START Selected excerpt
Orchestration

Crewship’s orchestration system manages multi-agent missions through the MissionEngine (internal/orchestrator/mission.go). It handles task scheduling, dependency resolution, failure recovery, and cross-crew coordination.

“Orchestration” here means the engine subsystem in internal/orchestrator/, not a navigable page. After the Plan/Run/Build/System IA refactor, the user-facing surfaces are split: Routines for reusable recipes, Issues for the work-item tracker, Inbox for your actionable feed, and Activity for the live trace canvas. The legacy /orchestration route now soft-redirects to /activity.

Mission Lifecycle

PLANNING --> IN_PROGRESS --> REVIEW --> COMPLETED
                |              |
                v              v
             FAILED        CANCELLED

A mission progresses through these states:

PLANNING — Mission created, tasks defined (or waiting for Lead to plan)
IN_PROGRESS — Tasks being scheduled and executed
REVIEW — All tasks finished (none failed). The mission enters review before final completion, allowing humans to inspect results
COMPLETED — Mission accepted after review
FAILED — A task failed and could not recover, or deadlock/timeout detected
CANCELLED — Manually stopped by user or system

The REVIEW state is inserted between IN_PROGRESS and COMPLETED. When all tasks reach a terminal state (COMPLETED, FAILED, or SKIPPED) and none have failed, the mission transitions to REVIEW rather than directly to COMPLETED. If any task failed, the mission transitions to FAILED instead.

The Mission Engine

The MissionEngine is the central orchestrator. Key parameters:

Parameter	Value	Source
Polling interval	3 seconds	`time.NewTicker(3 * time.Second)`
Circuit breaker threshold	3 consecutive failures	`circuitBreakerThreshold = 3`
Mission timeout	2 hours	`missionTimeoutDefault = 2 * time.Hour`
Max result summary	8,000 chars	`maxResultSummaryLen = 8000`
Max brief total	32,000 bytes	`maxBriefTotalLen = 32000`
Per-dependency output truncation	4,000 chars	`maxDepOutputLen = 4000`

Mission Loop

The runMissionLoop function runs as a goroutine for each active mission. Every 3 seconds it:

Check mission status (still IN_PROGRESS?)
Lead planning phase: if 0 tasks, dispatch Lead to create plan
Schedule ready tasks (dependencies met, status PENDING)
END Selected excerpt
§ Description of the task
Using the text on Crewship's orchestration system, answer these questions.
1. To which route does the legacy /orchestration route now soft-redirect?
2. Which state does a mission enter if any task failed once all tasks have reached a terminal state?
3. What value is listed for the mission timeout?
START Information supplied
["Al", 0.7755, 0.9068, 0.3356], ["O", 0.3028, 0.0265, 0.5893], ["O", 0.6018, 0.6982, 0.7125], ["O", 0.7379, 0.7957, 0.3902], ["N", 0.2734, 0.3055, 0.6009], ["O", 0.0432, 0.7965, 0.5406], ["Al", 0.586, 0.9842, 0.3756], ["Al", 0.8207, 0.5766, 0.7611], ["Al", 0.1686, 0.9595, 0.5463], ["Al", 0.1247, 0.6387, 0.473], ["Al", 0.8161, 0.5171, 0.4658], ["O", 0.9832, 0.6486, 0.4479], ["Al", 0.4885, 0.0486, 0.5698], ["Al", 0.0935, 0.2101, 0.5784], ["Al", 0.9016, 0.9532, 0.4193], ["N", 0.5292, 0.1317, 0.7375], ["O", 0.7879, 0.414, 0.7864], ["Al", 0.2019, 0.5342, 0.2831], ["O", 0.0057, 0.8854, 0.3871], ["O", 0.4157, 0.9238, 0.3615], ["O", 0.0674, 0.0456, 0.5582], ["Al", 0.3955, 0.7412, 0.5306], ["Al", 0.466, 0.7151, 0.8232], ["O", 0.2693, 0.209, 0.7253], ["O", 0.3814, 0.5965, 0.2772], ["N", 0.5153, 0.2001, 0.8443], ["O", 0.8543, 0.287, 0.5566], ["Al", 0.0559, 0.8499, 0.8204], ["Al", 0.5817, 0.7432, 0.4238], ["O", 0.0978, 0.5875, 0.2469], ["O", 0.5671, 0.5956, 0.3269], ["O", 0.5426, 0.5745, 0.5942], ["O", 0.6133, 0.8092, 0.6316], ["O", 0.4509, 0.8602, 0.806], ["Al", 0.8834, 0.6744, 0.5625], ["Al", 0.4223, 0.9317, 0.7516], ["O", 0.266, 0.1366, 0.2029], ["Al", 0.6096, 0.5342, 0.3843], ["Al", 0.4518, 0.4851, 0.2806], ["Al", 0.0186, 0.9258, 0.3152], ["O", 0.4251, 0.9059, 0.902], ["O", 0.1706, 0.3719, 0.6855], ["O", 0.2365, 0.3884, 0.4318], ["O", 0.9664, 0.645, 0.3337], ["Al", 0.1581, 0.2393, 0.4698], ["Al", 0.1377, 0.4367, 0.3974], ["O", 0.4441, 0.4687, 0.6919], ["O", 0.5328, 0.3683, 0.7599], ["O", 0.3323, 0.2986, 0.491], ["O", 0.3493, 0.5526, 0.5235], ["Al", 0.2378, 0.0601, 0.2592], ["Al", 0.2963, 0.7477, 0.382], ["Al", 0.1882, 0.5274, 0.6618], ["O", 0.7862, 0.0085, 0.5577], ["O", 0.7374, 0.4959, 0.4067], ["O", 0.1193, 0.6193, 0.6917], ["O", 0.407, 0.5678, 0.7834], ["N", 0.8802, 0.06, 0.3716], ["O", 0.0516, 0.459, 0.6205], ["O", 0.1729, 0.8274, 0.8535], ["Al", 0.2989, 0.322, 0.674], ["O", 0.538, 0.3558, 0.3604], ["O", 0.1199, 0.1028, 0.2952], ["O", 0.2498, 0.8439, 0.7523], ["O", 0.1929, 0.8415, 0.3964], ["Al", 0.8453, 0.1769, 0.4026], ["O", 0.1515, 0.3682, 0.2463], ["Al", 0.23, 0.492, 0.8073], ["Al", 0.3122, 0.8094, 0.8549], ["O", 0.7024, 0.6236, 0.7814], ["Al", 0.5332, 0.5352, 0.752], ["N", 0.5382, 0.5719, 0.4382], ["Al", 0.8385, 0.0816, 0.7615], ["O", 0.6127, 0.8853, 0.3238], ["O", 0.3843, 0.1185, 0.2976], ["O", 0.2897, 0.1, 0.382], ["Al", 0.9478, 0.5158, 0.6664], ["Al", 0.2996, 0.9725, 0.3416], ["O", 0.1787, 0.3227, 0.8081], ["Al", 0.895, 0.9421, 0.5409], ["O", 0.5808, 0.0515, 0.5142], ["Al", 0.652, 0.8703, 0.7081], ["O", 0.9887, 0.7017, 0.7779], ["O", 0.9096, 0.5629, 0.6027], ["O", 0.9192, 0.3517, 0.703], ["O", 0.0024, 0.1429, 0.7353], ["Al", 0.121, 0.6795, 0.7535], ["O", 0.6024, 0.9084, 0.4343], ["O", 0.829, 0.9159, 0.48], ["Al", 0.9155, 0.372, 0.7714], ["O", 0.5358, 0.229, 0.4493], ["O", 0.296, 0.6389, 0.8493], ["O", 0.433, 0.2492, 0.6571], ["O", 0.8458, 0.2108, 0.7952], ["O", 0.8142, 0.7864, 0.5736], ["Al", 0.4102, 0.1978, 0.4918], ["O", 0.9853, 0.3264, 0.4252], ["Al", 0.4951, 0.7074, 0.3238], ["Al", 0.3759, 0.2089, 0.598], ["O", 0.3269, 0.3379, 0.3124], ["Al", 0.5158, 0.6197, 0.6579], ["Al", 0.7977, 0.1422, 0.5942], ["O", 0.1724, 0.5977, 0.4143], ["O", 0.1345, 0.4017, 0.3329], ["Al", 0.6127, 0.2796, 0.7888], ["O", 0.0897, 0.5134, 0.782], ["O", 0.9092, 0.8465, 0.836], ["Al", 0.6108, 0.0814, 0.6866], ["Al", 0.3628, 0.4929, 0.5833], ["Al", 0.4486, 0.8041, 0.6372], ["Al", 0.6604, 0.1799, 0.4676], ["O", 0.4875, 0.4226, 0.2291], ["Al", 0.0996, 0.7084, 0.2927], ["O", 0.4193, 0.8637, 0.5806], ["Al", 0.9934, 0.2494, 0.6862], ["Al", 0.643, 0.3124, 0.3957], ["O", 0.841, 0.551, 0.6993], ["O", 0.2596, 0.0295, 0.487], ["Al", 0.173, 0.9931, 0.4269], ["O", 0.5724, 0.7924, 0.5231], ["O", 0.0798, 0.078, 0.4439], ["O", 0.2291, 0.6826, 0.3201], ["O", 0.9611, 0.1817, 0.6233], ["O", 0.2854, 0.7556, 0.4916], ["Al", 0.3863, 0.4737, 0.4705], ["O", 0.6139, 0.752, 0.85], ["Al", 0.3825, 0.2348, 0.3398], ["O", 0.0371, 0.4958, 0.5115], ["H", 0.3493, 0.2225, 0.2012], ["H", 0.1657, 0.3558, 0.2116], ["H", 0.047, 0.5477, 0.2168], ["H", 0.5524, 0.4694, 0.2031], ["H", 0.517, 0.9295, 0.8953], ["H", 0.244, 0.0722, 0.8168], ["H", 0.5058, 0.2579, 0.8709], ["H", 0.5113, 0.1197, 0.862]]}, "definitions": "The barrier for holes is the channel's valence edge less the insulator's, and that for electrons is the insulator's conduction edge less the channel's. By our own rule, the glass's valence edge passes over one filled level for every 20 anions, which in oxides usually puts it 0.2 to 0.7 eV under the highest, and with nitrogen can put it further. Its conduction edge passes over up to as many empty levels that are spread over fewer than ten atoms.", "run_times": ["r²SCAN and HSE06 on the channel in our DFT code, 2 runs (3 to 12 atoms): 24 to 45 s each on 16 vCPUs (AMD EPYC, Intel Xeon).", "melt, quench and vibrations of the glass with PET-MAD, 6 runs (124 atoms): 1,336 to 3,092 s each on 4 vCPUs (AMD EPYC, Intel Xeon).", "r²SCAN relaxation of the glass in our DFT code, 6 runs (124 atoms): 96 to 401 s each on 16 vCPUs (AMD EPYC, Intel Xeon).", "levels of the glass in our DFT code, once with HSE06 and twice with dielectric-dependent PBE0, 6 runs (124 atoms): 102 to 258 s each on 16 vCPUs (AMD EPYC, Intel Xeon).", "melt and quench of the film with PET-MAD, 16 runs (160 atoms): 1,714 to 3,637 s each on 4 vCPUs (AMD EPYC).", "relaxation of the sheet on the film with PET-MAD and D3, 16 runs (196 atoms): 325 to 859 s each on 4 vCPUs (AMD EPYC, Intel Xeon).", "r²SCAN+rVV10 relaxation of the stack in our DFT code, 16 runs (196 atoms): 58 to 157 s each on 16 vCPUs (AMD EPYC, Intel Xeon)."]}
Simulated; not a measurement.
{"formula": "CeN", "space_group": "Fm-3m", "property": "relaxed structure and ground state", "method": {"name": "vdW-DF2", "program": "VASP 6.6.1", "in_general": "The crystal is relaxed with density functional theory in VASP, a plane-wave PAW code, using vdW-DF2, a nonlocal van der Waals functional, with spin. DFT starts from a learned potential's guess (PET-MAD or PET-OMat) where that lies near the starting structure, and from the starting structure too where the guess goes far. A few collinear magnetic orders are tried wherever a moment survives, and the relaxation keeps the starting symmetry unless such an order lowers it. All this is at 0 K, for perfectly ordered crystals, without zero-point energy, spin–orbit coupling or a Hubbard U. VASP gives the energies, forces and stresses, and our own optimiser moves the atoms and the cell, with the stress corrected for the finite cutoff.", "caveats": ["A partly filled f shell can have several states, which VASP didn't search, so this one may not be the lowest. We haven't tested this functional against measurements on such crystals."]}, "notes": ["Ce's 4f electrons are in the valence. Functionals often place such levels poorly, and we haven't tested vdW-DF2 on them.", "A partly filled f shell can have several states, which VASP didn't search, so this one may not be the lowest. We haven't tested this functional against measurements on such crystals."], "values": {"volume_Å3_per_atom": 17.82, "density_g_per_cm3": 7.18, "formation_energy_eV_per_atom": -1.619, "band_gap_eV": 0.0, "magnetic_order": "ferromagnetic", "net_spin_moment_μB_per_formula_unit": 0.78, "largest_atomic_spin_moment_μB": 0.68}, "structure": {"cell": {"a": 5.224}, "sites": [["Ce", "4a", 0, 0, 0], ["N", "4b", 0.5, 0.5, 0.5]], "relaxed_in": "vdW-DF2", "starting_structure": "a measured one from the Crystallography Open Database", "before_relaxation": {"space_group": "Fm-3m", "cell": {"a": 5.011}, "sites": [["Ce", "4a", 0, 0, 0], ["N", "4b", 0.5, 0.5, 0.5]]}}, "measured": ["Measured at an unlisted temperature: a = 5.011 Å (Wyckoff, Crystal Structures, volume 1, 1963; COD 9008612). The relaxed volume is 13.3% larger."], "notes_on_the_results": {"notes": ["Relaxed CeN: space group Fm-3m, 2 atoms in the primitive cell, 17.82 Å³ per atom, 7.18 g/cm³", "Neighbours: Ce has 6 N at 2.61 Å and 12 Ce at 3.69 Å [CeN₆ octahedron]. N has 6 Ce at 2.61 Å.", "Formation energy: −1.619 eV per atom, from fcc Ce (space group Fm-3m) and N₂ molecules.", "Magnetism: ferromagnetic, with a net moment of 0.78 μB per formula unit (μ₀M = 0.254 T). The pairs that N bridges at over 140° are Ce–N–Ce at 5.22 Å (180°). The moments within atomic spheres, whose radii are about 0.4 of each atom's shortest bond and so grow with it, are Ce 0.68, N −0.05 μB.", "This is the lowest state found from 15 collinear starts. On the structure relaxed from parallel spins, rougher runs with fewer k-points give the states these energies in meV per Ce, by the share of Ce–Ce pairs that are opposed: parallel, 0; 1/3 at 3.69 Å and 1/3 at 5.22 Å, +4.4; half at 3.69 Å and 2/3 at 5.22 Å, +12.3; 2/3 at 3.69 Å and 1/3 at 5.22 Å, +15.7; half at 3.69 Å and all at 5.22 Å, +16.9. With each relaxed and with the full k-points, the best other state of short period lies 14.3 meV per Ce higher. An order that turns over less often, as with two layers up and two down, or unevenly, as with one spin in four, lies closer to parallel spins, at +5.8 meV per Ce with the full k-points, but isn't counted as the best other state. The list leaves out further states, from +19.0 up.", "Band gap (vdW-DF2): none, so it is a metal. The density of states at the Fermi level, averaged over about 0.1 eV, is 1.01 per eV per atom. Its spin polarisation is 67%, in favour of the majority spin."]}, "run_times": {"this_calculation": ["VASP, vdW-DF2 single point, 20 runs: from 15 s (2 atoms, 6×6×6 k-mesh, spin-polarised, light settings) to 6.2 min (8 atoms, 864 k-points, spin-polarised) on 16 vCPUs, summing to 36 min.", "The learned potential PET-OMat, finite-difference Hessian to precondition DFT's relaxation, 4 runs: from 7 s to 9 s (both of those: 2 atoms) on 4 vCPUs (Intel Xeon), summing to 32 s.", "VASP, vdW-DF2 relaxation, 4 runs (spin-polarised, 3 steps): from 83 s (2 atoms, 15×15×15 k-mesh) to 6.8 min (4 atoms, 1,728 k-points) on 16 vCPUs, summing to 13 min.", "VASP, vdW-DF2 single point with band energies (2 atoms, 3,456 k-points, bands at 108 k-points, spin-polarised): 56 s on 16 vCPUs (Intel Xeon).", "Together these used 13 vCPU-hours."]}}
END Information supplied
§ Your response
1. /activity
2. FAILED
3. 2 hours